What followed was a short, unhelpful and embarrassing interview session punctuated by long periods of silence. About five minutes in the PR person said, "Well I guess you've all got what you need" and Tom was hauled upright and led to the elevator.
I had been told earlier he would be doing a television interview immediately after us and so that night, maybe the following, I turned on to watch whatever that sorry spectacle might be.
And there was Tom, as alert as a bunny and cracking jokes, good natured and quick witted. I turned to whoever I was with and who knew about my pathetic and unpublishable experience and said the obvious, "I want what he was given in the lift".
Relic - Feb 9, 2010
Rockers-ungrateful buggers. One music paper reported Shane MacGowan (in Popes days) being booked into a modest hotel for one night by his then record company for promotional interviews. Days later an unrelated writer encountered him still booked in and still enthusiastically adding to the horrendous drinks tab. The weird, the wacko, the mildly and truly obnoxious are well represented among musicians, as the Back Pages here attest.
SaveOne time rock journo truism “it’s what’s in the grooves…” remains my line of enquiry and it sometimes pays off. Fer instance, among Queen St locals of the late 70s Graham Brazier was derided as a majorly out of it guy, a faux outlaw often living with his mum at her ‘bookshop’ at a time when cops regularly inspected second hand shops register of pawned items. Blue Tattoo, East of Eden and the earlier dittys still sound pretty good to me. Brian Wilson, avoid avoid as everyone bar his personality cult band probably does; take a listen to the forgotten “Love You” album, and while you’re at it pen “Surfs Up 2” if you have some spare time this weekend.
Does talent preclude human decency, small talk, or even plain old product flogging? Nah it’s probably just the addictions and personality disorders. Pettys main failing for me is his high count of first person and other relationship songs that have become translucent over the years. Despite being a southern boy he has barely written one song (Southern Accents?) that compares with what the Canadians (and Levon) from The Band and a 100 subsequent whispery alt. count. groups have produced about the South.
A career stoner and heavier dabbler, but, just occasionally when the band chimes in with that rolling guitar sound I get it. All the greats have a certain sound, which the Heartbreakers, sackings and death notwithstanding do have, Petty just never wrote many great songs and maybe did become old while still youngish as GR alludes to. He squeezed out at least a handful of button pushing singles among all the mid tempo rockers that were authentic to some desert fried world view such as “A Room at the Top”.

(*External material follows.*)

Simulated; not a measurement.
{"formula": "Mn0.75Ga0.25Pd2", "space_group": "Pnma", "property": "random alloy", "of": {"alloy": "Mn1-xGaxPd2", "x": 0.25}, "method": {"name": "r²SCAN on a special quasirandom cell of 60 atoms, at 0 K and without the entropy of mixing", "program": "The DFT code, and icet 4.0 for the arrangement", "known_error": "We have no test on such alloys, and in our tests on eight alloys of two metals, the mixing energy missed the measured or fitted one by 17 meV per atom on average, and by 48 in Cu–Au."}, "notes": ["In our tests on metals, r²SCAN made strong magnets' moments 14% too large on average, and gave moments to many that have no magnetic order, which can also shift a mixing energy.", "The distances are means over each shared site's 12 nearest atoms."], "structure": {"cell": {"a": 5.452, "b": 4.041, "c": 8.052}, "sites": [[{"Mn": 0.75, "Ga": 0.25}, "4c", 0.1587, 0.25, 0.0964], ["Pd", "4c", 0.0764, 0.25, 0.7682], ["Pd", "4c", 0.1512, 0.25, 0.4264]], "relaxed_in": "r²SCAN", "starting_structure": "one between the relaxed MnPd2 and Pd2Ga, both begun in the structure of MnPd2, which is a calculated one from the Materials Project"}, "values": {"mixing_energy_meV_per_atom": 10.2, "interaction_parameter_eV_per_shared_site": 0.164, "formation_energy_eV_per_atom": -0.492, "net_spin_moment_μB_per_atom": null, "mean_sizes_of_spin_moments_in_atomic_spheres_μB": {"Mn": 4.13}, "density_g_per_cm3": 10.17, "volume_Å3_per_atom": 14.78, "volume_above_vegards_law_percent": 0.0, "mean_nearest_neighbour_distances_Å": {"Mn–Mn": 3.04, "Mn–Ga": 3.12, "Mn–Pd": 2.71, "Ga–Ga": 3.21, "Ga–Pd": 2.68}}, "ground_state": {"method": "r²SCAN", "program": "dft", "energy_above_hull_meV_per_atom": 10}, "notes_on_the_results": {"notes": ["The mixing energy takes the end members on the cell's own k-points, and would be 9.9 meV per atom with them on their usual meshes. In our tests on small cells of metals, the k-points left errors of up to 4 meV per atom in the mixing energy.", "The cell's spins were started in the antiferromagnetic order that was found for MnPd2. No other start was tried, so a lower state may exist, and a real alloy's spins may be disordered. The mixing energy is taken from each end member's own lowest state, which for Pd2Ga has no moments.", "The cell's net moment of 0.08 μB per atom doesn't count as a value, since it depends on how this one arrangement shares the atoms between the two directions of spin.", "The structure is the supercell's average, in MnPd2's symmetry, and the atoms lie up to 0.09 Å from its sites. A learned potential took the relaxation's first steps, and DFT finished it.", "The formation energy is relative to α-Ga, antiferromagnetic δ-Mn (lower in r²SCAN than its usual form) and fcc Pd (ferromagnetic in r²SCAN, unlike the real metal; the moments lower that metal by about 10 meV per Pd atom)."]}, "run_times": {"this_property": ["r²SCAN single point, 15 runs (spin-polarised): from 13 s (12 atoms, 48 k-points) to 2.5 min (12 atoms, 240 k-points, light settings) on 4 vCPUs, summing to 14 min.", "r²SCAN single point (24 atoms, 128 k-points, spin-polarised, light settings): 3 s on one H100 GPU.", "r²SCAN single point (12 atoms, 500 k-points, spin-polarised): 26 s on 16 vCPUs (AMD EPYC).", "r²SCAN relaxation, 2 runs (12 atoms, 210 k-points, spin-polarised): 2.0 min (6 steps) and 4.0 min (5 steps) on 4 vCPUs.", "r²SCAN relaxation (12 atoms, 500 k-points, spin-polarised, 5 steps): 4 s on one H100 GPU.", "r²SCAN single point with band energies (12 atoms, 500 k-points, bands at 240 k-points, spin-polarised): 5 s on one H100 GPU.", "The learned potential PET-MAD, first guess at the structure, which DFT may not use (12 atoms): 15 s on 4 vCPUs (AMD EPYC).", "r²SCAN single point, 6 runs (12 atoms): from 19 s (48 k-points, spin-polarised) to 52 s (240 k-points, spin-polarised, light settings) on 4 vCPUs (Intel Xeon), summing to 3.2 min.", "r²SCAN single point, 3 runs: from 32 s (12 atoms, 600 k-points) to 8.1 min (60 atoms, 120 k-points, spin-polarised) on 16 vCPUs (AMD EPYC), summing to 9.7 min.", "r²SCAN relaxation, 3 runs (5 steps): from 11 s (12 atoms, 210 k-points) to 5.5 min (60 atoms, 48 k-points, spin-polarised) on 16 vCPUs, summing to 6.0 min.", "r²SCAN relaxation (12 atoms, 108 k-points, 6 steps): 32 s on 4 vCPUs (Intel Xeon).", "r²SCAN single point with band energies (12 atoms, 240 k-points, bands at 240 k-points): 11 s on 16 vCPUs (AMD EPYC).", "The learned potential PET-OMat, relaxations of the shaken end members, with the choice of their supercell (60 atoms): 33 s on 4 vCPUs (AMD EPYC).", "icet and the learned potential PET-OMat, search for a special quasirandom structure, and its relaxation to start DFT from (60 atoms): 54 s on 4 vCPUs (AMD EPYC).", "Together these used 6.1 vCPU-hours and 13 s of an H100.", "Its runs, timed or not, include those on its pure end members."]}}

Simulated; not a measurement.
{"formula": "Pt2NiGe", "space_group": "I4/mcm", "property": "orbital make-up of the electronic states", "method": {"name": "r²SCAN, with Löwdin's projections of the states", "program": "our DFT code", "known_error": "In our tests on 61 crystals, our DFT code and VASP agreed within 0.05 eV on a centre and 1 point on a share nine times in ten, but another choice of orbitals often changes a share by 10 to 60% of itself, and typically moves a centre by 0.1 eV, or by 0.3 for an early metal's d and 0.7 for a metal's p."}, "notes": ["Our DFT code projects the states on free atoms' orbitals, made orthogonal by Löwdin's method, and our own script averages over energy, so counts and shares are approximate.", "A shell's centre is the mean energy of the middle 80% of its filled states, over all its element's atoms, and its marks are the means around their 10% and 90% points. Its count includes its share of the bonds, so a formally empty shell has one too.", "Energies are from the Fermi level, and states are counted down to −12 eV, or −17 for Ge 4s and Ge 4p. A shell may have gaps between its marks, so its centre is a mean and needn't be a level. Weight in a distant band can pull a mark far out, and the centre too.", "Densities of states are of both spins, and are converged to about 5%, except beside narrow peaks and in dips. Those at the Fermi level are averaged over about 0.1 eV, so beside a steep edge they take in its tail.", "The rest of the states lies in shells that aren't named, such as most elements' outer s, or in no orbital, as between the atoms. Most metals' empty p shells aren't projected on, so their neighbours' counts and shares take in part of that weight.", "These states are calculated without spin–orbit coupling, which would split Pt 5d."], "caution": "The crystal's structure or ground state is in some doubt; see the notes after the results.", "values": {"filled_shells": {"Pt 5d": {"electrons_per_atom": 9.0, "centre_eV": -3.98, "lower_mark_eV": -6.4, "upper_mark_eV": -1.4}, "Ni 3d": {"electrons_per_atom": 8.9, "centre_eV": -1.62, "lower_mark_eV": -3.9, "upper_mark_eV": -0.6}, "Ge 4s": {"electrons_per_atom": 1.5, "centre_eV": -9.64, "lower_mark_eV": -11.9, "upper_mark_eV": -1.8}, "Ge 4p": {"electrons_per_atom": 2.7, "centre_eV": -5.5, "lower_mark_eV": -7.8, "upper_mark_eV": -2.1}}, "states_at_the_fermi_level_per_eV_per_atom": 0.2, "mean_states_per_eV_per_atom_in_ranges_from_the_fermi_level": {"−1.5 to 0 eV": 1.27, "−0.3 to 0 eV": 0.53, "0 to 0.3 eV": 0.19, "0 to 1.5 eV": 0.47}, "shares_at_the_fermi_level_percent": {"Ni 3d": 46, "Pt 5d": 45, "Ge 4p": 6, "Ge 4s": 1, "the rest": 2}, "states_at_the_fermi_level_per_eV_per_atom_of_its_element": {"Pt 5d": 0.18, "Ni 3d": 0.38, "Ge 4s": 0.005, "Ge 4p": 0.05}}, "structure": {"cell": {"a": 5.477, "c": 7.443}, "sites": [["Pt", "8h", 0.2238, 0.7238, 0], ["Ni", "4a", 0, 0, 0.25], ["Ge", "4b", 0, 0.5, 0.25]], "relaxed_in": "r²SCAN", "starting_structure": "a calculated one from the Open Quantum Materials Database"}, "ground_state": {"method": "r²SCAN", "program": "our DFT code", "energy_above_hull_meV_per_atom": 54, "magnetic_order": "antiferromagnetic"}, "notes_on_the_results": {"notes": ["Within 1.5 eV of the Fermi level the density of states, per eV and atom and averaged over about 0.1 eV, is highest (2.27) at −1.15 eV. It stays above half of that from −1.88 to −0.83 eV. Within 1.5 eV of the Fermi level it is lowest (0.17) at +0.10 eV.", "The remaining notes are on the crystal's structure and ground state.", "Another structure of this formula, one from the Materials Project in space group Fmmm, lies 38 meV per atom below the crystal.", "Only some starts reach its moments, and DFT often gives such a metal moments that the real one lacks, so this one's may not be real."]}, "run_times": {"this_property": ["Our DFT code, r²SCAN single point with density of states (8 atoms, 9×9×9 k-mesh, 17×17×17 k-mesh for the density of states, spin-polarised): 81 s on 16 vCPUs (AMD EPYC)."]}}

I recently viewed the 4 hour Peter Bogdanovich film “Running Down a Dream” a TP & Heartbreakers career spanning effort. Nice pack. The blurb claims they never produced the same record twice. They sure kept a few graphic artists busy over the years. Included is a bonus CD, last track is a first take 06 rehearsal of Hank Williams “Lost Highway”, nice version, first time ever sung by Tom apparently, wrote the lyrics down in the car on the way over etc. real, poignant almost, until you hear Toms air-conditioned dry voice immediately after, and struggle for meaning, has he sincerely equated the song with his life or is he way loaded man?
Who cares perhaps, I often slap on the Grateful Dead cover of “One Toke Over the Line” and cheer up immediately.